As important to museums as funding is the collective visibility on an increasingly crowded Web. Fathom and Tate-MoMA promise to deliver such visibility to their partner institutions. In the bricks-and-mortar world many cultural institutions are trying to compete with the entertainment and “infotainment” industries for the scarce leisure time of their audiences. This competition is even more intense in the digital world. The mantra of Internet gurus like Esther Dyson is that the scarcest commodity on the Web is consumer attention. Here some museums are operating in the same commercial space as large, heavily financed, and advantageously positioned media concerns such as Disney, Time-Warner, and others. Museum and university participants are betting that the visibility of collectives like Fathom and Tate-MoMA can add up to more than the sum of their individual parts.

 

Marketing considerations aside, the founders of Fathom and Tate-MoMA also aim to help the participating institutions achieve larger goals more closely related to their core missions. Says Kirschner: “Fathom embraces the principles upon which the great learning institutions of the world were founded—to create a community where ideas flourish, to stimulate intellectual curiosity, and to aid in professional development. Fathom will harness the power of the Internet to enhance the learning experience while upholding the highest professional and scholarly standards.” Some of Fathom’s participants also see exciting possibilities for higher education. Fathom technology will offer, they believe, an arena in which scholars, scientists, and curators can create together from the pooled collection, library, and media resources of the participating institutions.

--- PROBLEM TO WORK ON ---
Using the passage on Fathom and Tate-MoMA, explain in one to three sentences why competition for audiences is described as even more intense in the digital world than in the bricks-and-mortar one.

--- EXCERPTED DATA ---
{"compound": "(011)-oriented Mn8Ca7Si17O48 surface", "space_group": "P1, no. 1", "method": "r2SCAN+U", "remark": "perhaps lowered by a distortion", "specific surface energy [J m⁻²]": 1.1}
{"compound": "Al2CS", "space_group": "P-3m1, no. 164", "method": "r2SCAN+rVV10", "formation energy from the elements [eV atom⁻¹]": -0.7}
{"compound": "Mn2AsTe", "space_group": "Pna2_1, no. 33", "method": "r²SCAN", "V/N [Å3/atom]": 27}
{"compound": "BiAu3Pt2Pd4", "space_group": "P4mm, no. 99", "method": "r2SCAN+rVV10", "remark": "the magnetic order is undecided", "largest atomic magnetic moment [μB]": 0.25, "saturation magnetization [T]": 0.03, "magnitude of the spin polarization at the Fermi level [%]": 22, "energy gain of the FM state over the most stable alternative spin configuration [meV per magnetic atom]": 0.0}
{"compound": "Cu5Li2Na3O6F2", "space_group": "P2_1/m, no. 11", "method": "r²SCAN", "formation energy from the elements [eV atom⁻¹]": -1.5}
{"compound": "Al2Au2Dy", "space_group": "P4/nmm, no. 129", "method": "r²SCAN", "D_calc [g/cm³]": 10.47, "E_hull (compound itself excluded from the hull) [meV/atom]": -23, "density of states at the Fermi energy [per eV per atom]": 0.40}
{"compound": "PtCo2Mn2Sb2", "space_group": "P-4m2, no. 115", "method": "r²SCAN", "net magnetic moment μ [μB/atom]": 1.5}
{"compound": "Tm2BaSe4", "space_group": "Pnma, no. 62", "method": "r2SCAN+rVV10", "shear modulus [GPa]": 33, "elastic modulus (E) [GPa]": 84}
{"compound": "Ga2Pt3GeSi3", "space_group": "Pcca, no. 54", "method": "r²SCAN", "net magnetic moment μ [μB/atom]": 0.0}
{"compound": "PtPd3B2", "space_group": "Pm, no. 6", "method": "r²SCAN", "V/N [Å3/atom]": 13}
{"compound": "NbZrBaRbO6", "space_group": "F-43m, no. 216", "method": "LDA", "calculated direct band gap [eV]": 2.31}
{"compound": "WPt3", "space_group": "Cm", "method": "r²SCAN", "shear modulus [GPa]": 125, "elastic modulus (E) [GPa]": 330}
{"compound": "(103)-oriented AcSr4AsSe4 surface", "space_group": "P2_1/m, no. 11", "method": "r2SCAN+rVV10", "ionization potential [eV]": 3.5}
{"compound": "cesium monoantimonide", "space_group": "P2_12_12_1, no. 19", "observed": "volume = 46.16 Å³/atom (diffraction)", "method": "r2SCAN+rVV10", "V/N [Å3/atom]": 46}
{"compound": "GaAl3N4", "space_group": "Cm", "observed": "GaAl3N4 (alloy, P63mc): band gap = 5.2 eV (film, doped, 295 K, photoluminescence)", "method": "HSE", "calculated direct band gap [eV]": 4.92}
{"compound": "Na6Nb5MoOF35", "space_group": "P1", "method": "optB86b-vdW", "calculated electronic band gap [eV]": 3.7}
{"compound": "(001)-oriented La3KTe4 surface", "space_group": "I4/mmm, no. 139", "method": "r2SCAN+rVV10", "specific surface energy [J m⁻²]": 0.5}
{"compound": "Sr3Ca3Mn5TiO18", "space_group": "I-4", "method": "r2SCAN+U", "formation energy from the elements [eV atom⁻¹]": -2.7}
{"compound": "calcium fluorosilicate", "space_group": "P-1, no. 2", "observed": "CaSiF6 (tetragonal): density = 2.662 g/cm³", "method": "r²SCAN", "D_calc [g/cm³]": 3.34, "E_coh [eV atom⁻¹]": 5.25}
{"compound": "(001)-oriented Ga2Ru2Ti surface", "space_group": "I4/mmm, no. 139", "method": "r²SCAN", "specific surface energy [J m⁻²]": 1.3}
{"compound": "Cr2SbO6", "space_group": "P42/mnm", "method": "r²SCAN", "shear modulus [GPa]": 117, "elastic modulus (E) [GPa]": 301}
{"compound": "Sn2BeMgP4", "space_group": "I-4, no. 82", "method": "HSE", "calculated direct band gap [eV]": 1.94}
{"compound": "Sn2AsTe", "space_group": "R-3m, no. 166", "method": "r2SCAN+rVV10", "D_calc [g/cm³]": 6.45, "E_hull (compound itself excluded from the hull) [meV/atom]": 28, "E_coh [eV atom⁻¹]": 3.28, "density of states at the Fermi energy [per eV per atom]": 0.34}
{"compound": "NbTi3C2N2", "space_group": "R-3m, no. 166", "method": "r²SCAN", "shear modulus [GPa]": 203, "elastic modulus (E) [GPa]": 494}
{"compound": "Ba3CoC3N3", "space_group": "P6_3/m, no. 176", "method": "HSE", "calculated direct band gap [eV]": 1.75}
{"compound": "Zr8BiTe15", "space_group": "C2/m, no. 12", "method": "r²SCAN", "V/N [Å3/atom]": 32}
{"compound": "Na2Ni2N", "space_group": "P4/mmm", "method": "r²SCAN", "V/N [Å3/atom]": 13}
{"compound": "Zn3K3As2P", "space_group": "Cmcm, no. 63", "method": "HSE", "calculated electronic band gap [eV]": 1.4}
{"compound": "LiNbO3-type magnesium metatitanate", "space_group": "R3c, no. 161", "observed": "MgTiO3 (R-3): formation enthalpy = -1571.8 kJ/mol (298 K)", "method": "GGA-PBEsol", "formation energy from the elements [eV atom⁻¹]": -3.0}
{"compound": "Mg2PbO4", "space_group": "Pnma, no. 62", "method": "HSE", "calculated electronic band gap [eV]": 2.2}
{"compound": "(C16H17ONSe)(C16H17O2N)", "space_group": "P1", "method": "G0W0 with spin-orbit coupling", "calculated electronic band gap [eV]": 4.6}
{"compound": "MoTi5N6", "space_group": "P4/mmm, no. 123", "method": "r²SCAN", "bulk elastic modulus [GPa]": 295}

First-principles data

Within DFT-PBEsol, a rutile TiO2 supercell (8 formula units) with 3 Si substituting for Ti (one quasi-random cell, stress-free, space group P-1, the ideal rutile cell's axes a ≤ b) (remark: the same calculation in PBEsol on the r2SCAN+rVV10 structure missed its lab check; functionals give different space groups) is found to have an ε∞ along a of 5.65, an ion-clamped dielectric constant along b of 5.62 and an ε∞ along c of 6.65. Within transition-state theory on r2SCAN+rVV10, the reaction O-H* + Ru(EtCp)2 → O-Ru(EtCp)* + EtCpH (Ru(EtCp)2 = bis(ethylcyclopentadienyl)ruthenium) on amorphous Al2O3 surface with an OH density of 7.2 nm⁻² (A = 1.11 nm², P = 10 Pa) (remark: this method missed its lab check on sticking probabilities; one patch of a glass that a learned potential made; the slab has a lower form) is found to have a log kb (base 10, backward reaction, s⁻¹) at 250 °C of 8.6 and a log10 γ (γ = reaction probability per collision) at 250 °C of -15.4. Within r2SCAN+rVV10, polar orthorhombic (Pca21) Hf0.5Zr0.5O2 with Al on 6.25% of the cation sites and compensating vacancies on 1.56% of the O sites ((001) film at +2% biaxial strain, one quasi-random Hf15Zr15Al2O63 cell) is found to have an average AIM (Bader) charge of Al of 2.59 e, an average AIM (Bader) charge of Hf of 2.73 e, an average AIM (Bader) charge of Zr of 2.69 e and an average AIM (Bader) charge of O of -1.37 e. Within HISS, interstitial Ir in wurtzite GaN (P63mc) (net spin 0 μB at charge +3 and 1 μB at charge +2, in a metastable form at charge +2) (remark: one charge is never the lowest (negative U); such values missed their lab check) is found to have a vertical optical emission energy, conduction band to defect, charge +3 before capture of 0.93 eV, a Franck-Condon photoionization energy for electron release from charge +2 of 3.24 eV, a vertical PL energy, valence band hole captured by the defect at q = +2 of 0.82 eV and a Franck-Condon photoionization energy for hole release from charge +3 of 3.13 eV.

First-principles data

Calculations on trigonal LiAlN [#164] with r2SCAN meta-GGA yield a calculated band gap of 0.96 eV.
With r2SCAN meta-GGA, we obtain for tetragonal WO3 [#129] a calculated band gap of 0.94 eV. When WO3 (P21/c) is measured, the band gap is 2.7 eV.
With r2SCAN+U, we obtain for CuMn2AlO6 [C2/c] a calculated band gap of 1.33 eV.
Calculations on rhombohedral Fr3K2CuSb2 [#166] with HSE06 hybrid DFT yield a calculated band gap of 1.44 eV.
Calculations on cubic Lu3AsS3 [#221] with HSE06 hybrid DFT yield a calculated band gap of 0.89 eV.
With r2SCAN meta-GGA, we obtain for hexagonal Al5C3N [#194] a calculated band gap of 1.83 eV. Experimentally, Al5C3N (alloy, P63/mmc) has a band gap of 2.2 eV.
With HSE06 hybrid DFT, we obtain for Ba7Bi2V6O25 [P1] a calculated band gap of 4.04 eV.
Calculations on orthorhombic Sr5Bi2O2 [#55] with G0W0 with spin-orbit coupling yield a calculated band gap of 1.54 eV.
With r2SCAN meta-GGA, we obtain for orthorhombic LuCoC2 [#38] a calculated band gap of 0.00 eV. When it is measured, the band gap is 0 eV (a metal, no gap).
Calculations on rhombohedral Sb32O45 [#160] with r2SCAN+rVV10 yield a calculated band gap of 2.38 eV.
With HSE06 hybrid DFT, we obtain for triclinic Ca8In2O11 [#2] a calculated band gap of 4.73 eV.
With HSE06 hybrid DFT, we obtain for Ba3Sb2O8 [R-3m] a calculated band gap of 4.64 eV.
Calculations on CsRbLiGaAs2 [Cmce] with HSE06+D3 yield a calculated band gap of 1.53 eV.
With DD-RSH-CAM with spin-orbit coupling, we obtain for Cs4Li4Cu2Ga2Se5S3 [C2] a calculated band gap of 3.82 eV.
Calculations on Mn5FeCr6N12 [P4mm] with HSE06 hybrid DFT yield a calculated band gap of 0.00 eV.
Calculations on W3MoC4 [P-6m2] with DFT (PBEsol) yield a calculated band gap of 0.00 eV.
With GW (G0W0@r2SCAN), we obtain for tetragonal La2LuGa4AlO12 [#142] (start: r²SCAN) a calculated band gap of 5.86 eV.
Calculations on triclinic Ag15MgCd8AlGe7Se32 [#1] with HSEsol yield a calculated band gap of 0.73 eV.
With r2SCAN+U+rVV10, we obtain for triclinic Ni3Mo4O15 [#2] a calculated band gap of 2.58 eV.
Calculations on tetragonal ordered Hg0.375Cd0.125Zn0.5Se [#81] with r2SCAN+rVV10 yield a calculated band gap of 0.64 eV.
With HSE06 hybrid DFT, we obtain for orthorhombic LuWN3 [#60] a calculated band gap of 3.12 eV.
Calculations on triclinic MgAl2Si10O24 [#1] with HSE06 hybrid DFT yield a calculated band gap of 5.99 eV.
With r2SCANh, we obtain for tetragonal ZnIn2SnSb4 [#121] a calculated band gap of 0.49 eV.
With r2SCAN meta-GGA, we obtain for hexagonal Nb14CoAl6C7 [#176] a calculated band gap of 0.00 eV.
With HSE06 hybrid DFT, we obtain for tetragonal Ga2SeO6 [#136] a calculated band gap of 2.35 eV.
With HSE06 hybrid DFT, we obtain for rhombohedral LiCuO2 [#166] a calculated band gap of 2.38 eV.
Calculations on rhombohedral CsSc3Th2Se6 [#166] with r2SCAN meta-GGA yield a calculated band gap of 0.00 eV.
With HSE06 hybrid DFT, we obtain for rhombohedral ThMo6Se8 [#148] a calculated band gap of 1.19 eV.
With HSE06 hybrid DFT, we obtain for δ-Gd2Si2O7 [#62] a calculated band gap of 6.87 eV.
With HSE06+D3, we obtain for trigonal GaNHF [#164] a calculated band gap of 4.08 eV.
Calculations on orthorhombic LaReO4(CO3) [#45] with HSE06 hybrid DFT yield a calculated band gap of 4.78 eV.
With HSE06 hybrid DFT, we obtain for Tl2Mg5Te8 [I-4m2] a calculated band gap of 0.80 eV.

Formula & Symmetry & System & Functional & Remark & Result & experiment \\
\hline
BN & P-6m2 & -4.5% uniaxial strain along [1-100] & GFN1-xTB (tight binding) & without LO-TO splitting & maximum zone-center phonon frequency (no LO-TO splitting) 1379 1/cm & unstrained BN (hexagonal, AA' stacking, P63/mmc): highest zone-centre phonon = 1367 cm⁻¹ (infrared spectroscopy) \\
Y$_2$ZrP$_3$ & I4/mmm & +0.5% (001) biaxial strain & DFT-PBEsol & - & electronic density of states near the Fermi level (within about 0.2 eV) 0.261 states/eV per atom; E$_{strain}$ 0.879 meV/atom; average in-plane stress (tensile positive) 1.403 GPa & - \\
CuAgBr$_2$ & P$\bar{4}$m2 & - & DFT (LDA) & doubtful: the pseudopotential, basis or grid may have caused an error & calculated band-gap energy 0.68 eV & - \\
ScCuSe$_2$ & P$\bar{3}$m1 & - & r²SCANh & - & calculated min. direct gap 1.500 eV & - \\
LaYPt$_2$ & Amm2 & - & DFT-PBEsol & - & frequency of the lowest Γ-point optical mode (negative values denote imaginary frequencies) 66.95 1/cm; electron-phonon coupling constant λ 0.324; electronic MFP λ$_e$ (T = 300 K) 7.623 nm & - \\
Sc$_2$HfNbGe$_2$ & P$\bar{4}$m2 & - & MVS & - & calculated band-gap energy 0.00 eV & - \\
LaNiCuSi & P63mc & - & DFT (r2SCAN) & - & bulk resistivity at room temperature 38.2 μΩ-cm & - \\
CaGeN2 & I-42d & - & WC & - & mean atomic volume 13.1 Å³/atom & - \\
B2 CoAl & - & - & hybrid DFT (HSE06) & - & mean atomic volume 11.1 Å³/atom & - \\
Ti$_4$Pt$_4$In$_2$BiSb & I$\bar{4}$ & - & DFT (r2SCAN) & - & frequency of the lowest Γ-point optical mode (negative values denote imaginary frequencies) 75.04 1/cm & - \\
Rb$_3$ClBr$_2$ & P$\bar{3}$m1 & - & DFT-PBEsol & - & Debye temperature from elastic wave velocities 148.2 K & - \\
ScS2 & C2/m & - & DFT (r2SCAN) & without LO-TO splitting & maximum zone-center phonon frequency (no LO-TO splitting) 531 1/cm & - \\
NiCu$_2$ & P$\bar{3}$m1 & - & DFT-PBEsol & - & mean atomic volume 10.9 Å³/atom & - \\
B$_4$P$_2$AsSb & P3m1 & - & r²SCANh & - & calculated min. direct gap 1.801 eV & - \\
RbPbTlBr$_6$ & P312 & - & DD-r²SCANH & - & calculated band-gap energy 3.32 eV & - \\
BaAl2SiSe6 & P1 & - & DFT-PBEsol & - & CBM effective mass 0.41 m₀ & - \\
ZrSnS2Te2 & P3m1 & -1.5% uniaxial strain along [11-20] & HISS & - & calculated band-gap energy 0.00 eV & - \\
CaYAu$_2$Ge$_2$ & P$\bar{3}$m1 & - & DFT (r2SCAN) & - & C33 53.16 GPa; C44 35.43 GPa; Poisson's ratio (Voigt–Reuss–Hill average) 0.310; longitudinal wave velocity of the polycrystalline aggregate 3.587 km/s; transverse wave speed c$_T$ in a polycrystalline solid 1.884 km/s; Debye temperature from elastic wave velocities 224.5 K & - \\
IrNi$_5$ & Cmmm & -1.5% (010) biaxial strain & DFT-PBEsol & - & electronic density of states near the Fermi level (within about 0.2 eV) 1.698 states/eV per atom; spin polarization P close to the Fermi level -29.77 %; largest atomic spin magnetic moment 0.586 Bohr magnetons; E$_{strain}$ 5.154 meV/atom; average in-plane stress (tensile positive) -5.064 GPa & - \\
HfIrGe & P-6m2 & - & vdW-DF-cx & without LO-TO splitting & maximum zone-center phonon frequency (no LO-TO splitting) 247 1/cm & - \\
Ta2Cu2Si2AsP & P4mm & on the lattice of Zr2Cu2Si2AsP & DFT-PBEsol & - & bulk resistivity at room temperature 36.6 μΩ-cm & - \\
α-Ti & P6$_3$/mmc & - & PBEsol+DMFT & - & largest persistent d-electron local moment in the paramagnet 0.138 Bohr magnetons; largest instantaneous d-shell moment m$_{inst}$ 1.679 Bohr magnetons; quasi-particle mass in units of the bare band mass 1.212 & - \\
NbNi$_4$ & I4/m & - & DFT-PBEsol & - & frequency of the lowest Γ-point optical mode (negative values denote imaginary frequencies) 184.5 1/cm & - \\
BiSbSSe$_2$ & Cm & - & rVV10 & doubtful: the gap is so narrow that the bands may be inverted & directional harmonic mean hole mass ⟨1/m$_h$*⟩⁻¹ 0.331 m₀ & - \\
Calculated properties

We ran r2SCAN meta-GGA on the (010) surface of Ba2AlSiP in P21/m (4.3 Å film) and found that its surface energy is 0.47 J/m².
When RuIr₃Si₂ in Pmc2₁ is calculated with r2SCAN meta-GGA, the formation energy is -0.50 eV per atom.
We ran PBEsol+DMFT on Fe₃Pd₂Pt₂Ni₂ in Cm and found that its largest lasting moment of a d shell in the paramagnet is 2.807 μB and its largest instantaneous moment of a d shell is 2.959 μB.
When the (001) surface of Ba2NbN3 in C2/c (19.7 Å film) is calculated with PET-MAD-S 1.6 (machine-learned potential), the surface energy is 0.80 J/m².
We ran HSE06 hybrid DFT on the neutral point defect Agᵢ in CaAu₄Ag₂ in I4/mmm (28-atom supercell, elemental reference states) (remark: doubtful: it includes the strain energy of another functional's geometry) and found that its formation energy is 2.54 eV.
When the (010) surface of La6CO5 in C2/m (16.4 Å film) is calculated with MACE-MPA-0 (machine-learned potential), the surface energy is 0.82 J/m².
We ran HSE06 hybrid DFT on Ga substituting for Al (4-fold site) in La2Pd4ZnAl3 in C222 (1 in 9) (remark: doubtful: it relaxed to a cell whose proportions differ from the given one's by over 8%) and found that its substitution energy is -0.03 eV.
We ran vdW-DF-cx on the ordered TiNiGe₀.₅Si₀.₅(010) surface in Pmc2₁ (film thickness 21.1 Å) (remark: doubtful: it includes the strain energy of another functional's geometry) and found that its surface energy is 2.74 J/m².
When the VCoNi₂Si₅(010) surface in Imm2 (film thickness 7.6 Å) is calculated with DFT-LDA, the work function is 4.98 eV.
We ran HSE06 hybrid DFT on the (100) surface of NiSb2O6 in P42/mnm (7.0 Å film) and found that its computed band gap is 2.73 eV. Measurements on NiSb2O6 (tetragonal trirutile, P42/mnm) find a band gap of 3.2 eV (powder, nanostructure, UV-vis absorption).
We ran DFT (PBEsol) on Ir substituting for Co (13-fold site) in ScTi2Co3 in P4/mmm (1 in 12) and found that its substitution energy is -1.08 eV.
We ran HSE06 hybrid DFT on the point defect Br_{O} (site 1 of 7) in Ba₃V₄O₁₃ in C2/c (1 of 26 replaced) and found that its substitution energy is 3.82 eV.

--- REPLY TO THE EXERCISE ---
According to Internet gurus like Esther Dyson, consumer attention is the scarcest commodity on the Web. Some museums there are operating in the same commercial space as large, heavily financed, and advantageously positioned media concerns such as Disney and Time-Warner.